CDPs vendors have traditionally offered some limited capabilities in terms of dashboarding, offering visibility on operational metrics such as match rates, campaign measurement or an overview of the customer base. For deeper analysis, some vendors have started offering direct JDBC connections to the underlying datasets stored within the CDP. This enables the use of third party dashboarding solutions such as Tableau, PowerBi or Superset. Within a composable CDP landscape this activity can be fully leveraged from these dashboarding solutions on top of an existing datalake, rather than having an overlap of responsibility.
Data access within CDPs have been offered either through a portal providing visibility on single customer’s data, or through providing an interface to query the data, Epsilon People’s cloud for instance includes an analytical notebook functionality.
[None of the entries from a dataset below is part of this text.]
(001)-oriented Nb₂Ta₈Zr surface (C2/m, No. 12), 14.3 Å film
functional: r2SCAN+D3(BJ)+SOC
remark: doubtful: it includes the strain energy of another functional's geometry
γ_surf: 3.12 J/m^2

Bi₃Se₃O (P6₃/m, No. 176)
functional: HSE
remark: doubtful
D(E) averaged from about 0.4 eV below to about 0.4 eV above EF: 0.250 states/eV per atom

Fe2Co3, (0001) film, about 8 Å thick ({111} on the underlying cubic axes), with Pd for the outermost Co
functional: r²SCAN
work function φ: 4.35 eV

(110)-oriented NiLaCa₂ surface (P4mm, No. 99), 5.0 Å film
functional: HSE
D(E) averaged from about 0.2 eV below to about 0.2 eV above EF: 0.720 states/eV per atom

CuScSrTe₃ (P2₁/m, No. 11), neutral Va_{Sr} center, 24-atom cell, from the pure elements
functional: HSE
remark: doubtful: it includes the strain energy of another functional's geometry
E_form: 4.78 eV

(110)-oriented AgRh₂Sc₃ surface (P4/mmm, No. 123), 4.5 Å film
functional: BEEF-vdW
remark: doubtful
D(E) averaged from about 0.2 eV below to about 0.2 eV above EF: 0.785 states/eV per atom

WVSi₄ (P4/mmm, No. 123)
functional: r²SCAN
calculated band gap: 0.00 eV

SrPdF5 (C2/c), Au substituting for Pd, 25% Au
functional: HSE
remark: doubtful
calculated width of the largest electronic gap close to EF: 1.071 eV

When NaAgGa$_{2}$Te$_{4}$ (space group I-4, tetragonal) is calculated with AM05, the bulk modulus B is 33 GPa.
We ran MACE-MPA-0 (machine-learned potential) on Zr$_{2}$GeC (space group R3m, rhombohedral) and found that its bulk modulus B is 141 GPa.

DFT results

Task: estimate the r2SCAN+D4 result for AgScSe₆Ti₂ [P-31m, No. 162] (remark: the crystal is unstable).
Answer: energy required to release solid Se 0.08 eV atom⁻¹

Q: What does r2SCAN+D4 give for AgNbSe₂ [P6₃mc, No. 186] (remark: the crystal is unstable)?
A: The energy required to release solid Se is 0.16 eV atom⁻¹.

Q: What does r2SCAN+rVV10 give for CsSbSe₂ [P2₁/c, No. 14]?
A: The energy required to release solid Se is 0.68 eV atom⁻¹ and the mass fraction released as Se in the first step is 19.1 %.

Task: estimate the r2SCAN+rVV10 result for AgNdSe₂ [P-42₁m, No. 113] (remark: the crystal is unstable).
Answer: energy required to release solid Se 0.14 eV atom⁻¹

Q: What does r2SCAN+rVV10 give for InKSe₂ [I4/mcm, No. 140]?
A: The energy required to release solid Se is 1.54 eV atom⁻¹ and the mass fraction released as Se in the first step is 25.3 %.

Simulation summary

SevenNet-l3i5 (machine-learned potential) gives In2TaScAs2 in F222 (+0.75% (001) biaxial strain) a total energy per atom referenced to zero strain of 1.027 meV per atom and a ⟨σ∥⟩ (tension positive) of 1.102 GPa.
MACE-MPA-0 (machine-learned potential) gives PdPTe in Cm (uniaxial strain ε = -1% along [100]) (remark: doubtful: it relaxed to a cell whose proportions differ from the given one's by over 8%) an average volume per atom of 20 Å³ per atom.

Simulation summary

Ba2AuTe2F2 (space group P-4m2), neutral Ba vacancy, 28-atom cell
functional: DFT-HSE06
density of states N(E) averaged over approximately E_F ± 0.4 eV: 0.408 states/eV per atom

orthorhombic scandium monogermanide (space group Cmcm), arsenic incorporated on the germanium sublattice, 25% As substitution
functional: DFT-HSE06
density of states N(E) averaged over approximately E_F ± 0.4 eV: 0.317 states/eV per atom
Task: estimate the DFT-HSE06 result for copper at the silver position (5-fold site) in BaAg3Sn (I4mm) (on 1 of 15 sublattice sites).
Answer: density of states within about 0.4 eV of the Fermi level 0.343 states/eV per atom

Calculated properties

Q: What does ωB97M-V//ωB97X-D3(BJ) give for gaseous Mo(C2H4)(CO)2⁻ (anion of: dicarbonyl(ethylene)molybdenum)?
A: The ground-state spin multiplicity is 2.

Q: What does ωB97M-V//ωB97X-D3(BJ) give for gaseous OsF4 (name: osmium tetrafluoride) (remark: a ground state's spin is unsure)?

Within a composable CDP the query and notebook portion of that functionality is typically handled by the chosen datalake solution.
Most CDPs have invested in the last couple of years on developing some machine learning functionalities. These come out of the box, and can satisfy certain use cases such as product recommendation or the calculation of lifetime value. We have found these capabilities to be often limited and some form of a black box, with uncertain performance. Within the composable CDP space, this capability is typically addressed by the data platform which can offer full end to end MLOps functionalities, including AutoML, automation, performance tracking.
Customer data platforms have incorporated reverse ETL functionalities in order to push the necessary data — beyond just an audience list — onto different target systems. These data points have been necessary to orchestrate different journeys or provide personalization attributes.
Within a composable architecture, with the customer data stored within the company’s data platform, the integration can leverage a diverse set of integration tools, such as Azure Logic Apps, Fivetran, or composable CDP components to integrate the data depending on the needs. It is often not apparent with traditional CDPs what is the maturity, reliability or coverage of a specific connector, composable CDPs reduces the risk overall by making it easier to change the integration method should a particular integration method not fully meeting the needs of a particular use case.
While traditional CDPs have made progress in addressing some of the data governance challenges, with for example the setup of “Data Plans” in mParticle for establishing and managing data contracts or data spaces in Salesforce. Traditional CDPs fall short compared to full fledge data platforms completed by data quality and cataloging tooling such as Montecarlo or OpenMetadata, which allow to incorporate and address varied data quality issues as well provide visibility on all the data assets and their lineage.
Composable CDPs represent a more modern and future proof way to architect customer data platforms, They bring a number of advantages by bringing the solution to where the data is rather than needing data to be integrated onto an another external solution — as well as address a number of concerns and risks of traditional CDPs while providing enhanced flexibility, allowing to tailor the solution based on needs rather than based on what is on offer.